In the records below, begin at the line that has "is 0.00 eV." and stop after the line that has "Q: What does GW"; quote those lines verbatim and nothing more.
[[ Study material, beginning ]]
Simulation summary

Q: What does r²SCAN give for CaSrSi$_{2}$N$_{4}$ [Pc, monoclinic]?
A: The volume is 13.0 Å^3/atom.

Q: What does GGA-PBE give for MgF2 [Pnma]?
A: The total magnetic moment per atom is 0.00 μB/atom.

Task: estimate the r²SCAN result for Ta$_{6}$Th$_{2}$O$_{19}$ [P6$_{3}$/mcm, hexagonal].
Answer: calculated minimum direct band gap 3.94 eV

Q: What does r²SCAN give for osmium tetraphosphide [P$\bar{1}$, triclinic] (nonmagnetic calculation)?
A: The formation energy per atom is -0.28 eV/atom.

Q: What does r2SCAN+U give for Ca3CdCr8O16 [Pmm2]?
A: The formation energy per atom is -2.53 eV/atom.

Task: estimate the r²SCAN result for TmIr4Ga2B [P2/m, no. 10] (remark: 4f moments left out).
Answer: total magnetic moment per atom 0.00 μB/atom

Q: What does r2SCAN+U give for Tc$_{2}$MnO$_{4}$ [Fd$\bar{3}$m, cubic]?
A: The maximum on-site magnetic moment is 3.95 Bohr magnetons, the saturation magnetisation μ_0M_s is 0.14 T, the magnitude of the spin polarisation of the Fermi-level density of states is 100 % and the energy gain of the FM state over the most stable alternative spin configuration is -51 meV per magnetic atom.

Q: What does r²SCAN give for CuFeO(OH)2F [Cc]?
A: The calculated E$_{g}$ is 1.04 eV.

Q: What does HSE give for LaMnSiN3 [Cm]?
A: The maximum on-site magnetic moment is 3.75 Bohr magnetons, the saturation magnetisation μ_0M_s is 0.00 T and the energy gain of the FM state over the most stable alternative spin configuration is -209 meV per magnetic atom.

Task: estimate the PBE0 result for calcite lutetium borate.
Answer: formation energy per atom -3.21 eV/atom

Task: estimate the r²SCAN result for EuBe2N2 [I4/mcm].
Answer: volume 11.4 Å^3/atom

Q: What does r²SCAN give for Eu$_{2}$SO$_{4}$F$_{2}$ [C2, monoclinic] (remark: the magnetic order is undecided)?
A: The total magnetic moment per atom is 1.56 μB/atom.

Q: What does r²SCAN give for RbLiOs2O6 [P-31m]?
A: The magnetisation μ_0M computed with the r²SCAN functional is 0.00 T.

Task: estimate the G0W0 from r2SCAN, before the exciton result for Cs$_{2}$N$_{3}$Br [I4/mmm, tetragonal].
Answer: calculated G0W0 band gap without excitonic effects 6.82 eV

Q: What does r²SCAN give for SrPtSi2As [I4mm]?
A: The calculated E$_{g}$ is 0.00 eV.

Task: estimate the r2SCAN+D4 result for IrAsTe2Cl [P21].
Answer: formation energy per atom -0.40 eV/atom

Q: What does GW (G0W0 from r2SCAN) give for ordered K$_{2.5}$Na$_{0.5}$P [Pmmn, orthorhombic]?
A: The calculated E$_{g}$ is 1.16 eV.

Task: estimate the r2SCAN+rVV10 result for Mo$_{2}$AuS$_{4}$Br [Cmm2, orthorhombic].
Answer: calculated density 5.93 g/cm3, E$_{hull}$ (compound itself excluded from the hull) 28 meV/atom and atomization energy per atom 4.44 eV/atom

Q: What does r2SCAN+U give for Ba2FeF6 [I4/mmm]?
A: The volume is 15.3 Å^3/atom.

Q: What does r2SCAN+rVV10 give for A-type gadolinium(III) oxide?
A: The formation energy per atom is -3.76 eV/atom.
Experimentally, Gd2O3 (Ia-3) has a formation enthalpy of -1817.1 kJ/mol (298 K).

Q: What does GGA-PBE give for CrRbTe$_{3}$ [P6$_{3}$/mmc, hexagonal]?
A: The maximum on-site magnetic moment is 2.36 Bohr magnetons, the saturation magnetisation μ_0M_s is 0.00 T, the magnitude of the spin polarisation of the Fermi-level density of states is 0.0 % and the energy gain of the FM state over the most stable alternative spin configuration is -31 meV per magnetic atom.

Q: What does r2SCAN+rVV10 give for Fe$_{2}$Na$_{3}$S$_{4}$ [Cm, monoclinic]?
A: The calculated E$_{g}$ is 1.48 eV.

Task: estimate the AFQMC on cohesion (with the RPA's size correction) result for LiRbSe [P4/nmm, tetragonal].
Answer: auxiliary-field QMC cohesive energy E$_{coh}$ 3.09 eV/atom and fraction of the cohesive energy due to electron correlation 34 %

Q: What does r2SCAN fit to orders give for Ti$_{3}$Mn$_{4}$Li$_{9}$O$_{16}$ [R3, rhombohedral] (transition: Curie)?
A: The Curie temperature T$_{C}$ in the mean-field approximation (energy-mapping method) is 621 K, the Curie-Weiss temperature from energy mapping is 621 K, the magnon bandwidth from energy mapping is 167 meV and the spin-wave stiffness constant from a fit to the energies of magnetic configurations is 176 meV Å².

Task: estimate the r²SCAN result for CrSiB [Cmcm, orthorhombic] (nonmagnetic calculation).
Answer: calculated density 5.36 g/cm3, atomization energy per atom 4.97 eV/atom and Fermi-level density of states 0.38 per eV per atom

Q: What does r²SCAN give for Li2CuO2 [C2/m]?
A: The magnitude of the largest tight-binding hopping matrix element of the frontier d bands is 0.113 eV, the energy spread of the frontier d-orbital levels is 0.00 eV, the bandwidth W of the frontier d band is 1.07 eV and the number of dimensions spanned by the strong hopping paths is 1.

Q: What does r²SCAN give for Hg$_{2}$AuI [P6/mmm, hexagonal]?
A: The total magnetic moment per atom is 0.00 μB/atom.

Q: What does r²SCAN give for β-cobalt pyroarsenate?
A: The formation energy per atom is -1.28 eV/atom.

Q: What does the RPA on formation and cohesion (on PBEsol's orbitals) give for InPd$_{2}$ [Pnma, orthorhombic] (remark: from fcc In)?
A: The RPA formation energy is -0.59 eV/atom.
When it is measured, the formation enthalpy is -181.2 kJ/mol, or -0.6261 eV/atom (powder, 320 K, liquid-tin solution calorimetry).

Task: estimate the HSE result for AuRbS [Cmcm, orthorhombic].
Answer: calculated E$_{g}$ 2.92 eV

Q: What does r²SCAN give for Fe$_{2}$Ag$_{2}$TeSe$_{3}$ [C2, monoclinic]?
A: The total magnetic moment per atom is 0.00 μB/atom.

Q: What does r2SCAN+rVV10 give for CrCaSiS$_{4}$ [I$\bar{4}$, tetragonal]?
A: The calculated density is 2.81 g/cm3 and the atomization energy per atom is 4.58 eV/atom.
[[ Study material, end ]]
- Answer space
A: The calculated E$_{g}$ is 0.00 eV.

Task: estimate the r2SCAN+D4 result for IrAsTe2Cl [P21].
Answer: formation energy per atom -0.40 eV/atom

Q: What does GW (G0W0 from r2SCAN) give for ordered K$_{2.5}$Na$_{0.5}$P [Pmmn, orthorhombic]?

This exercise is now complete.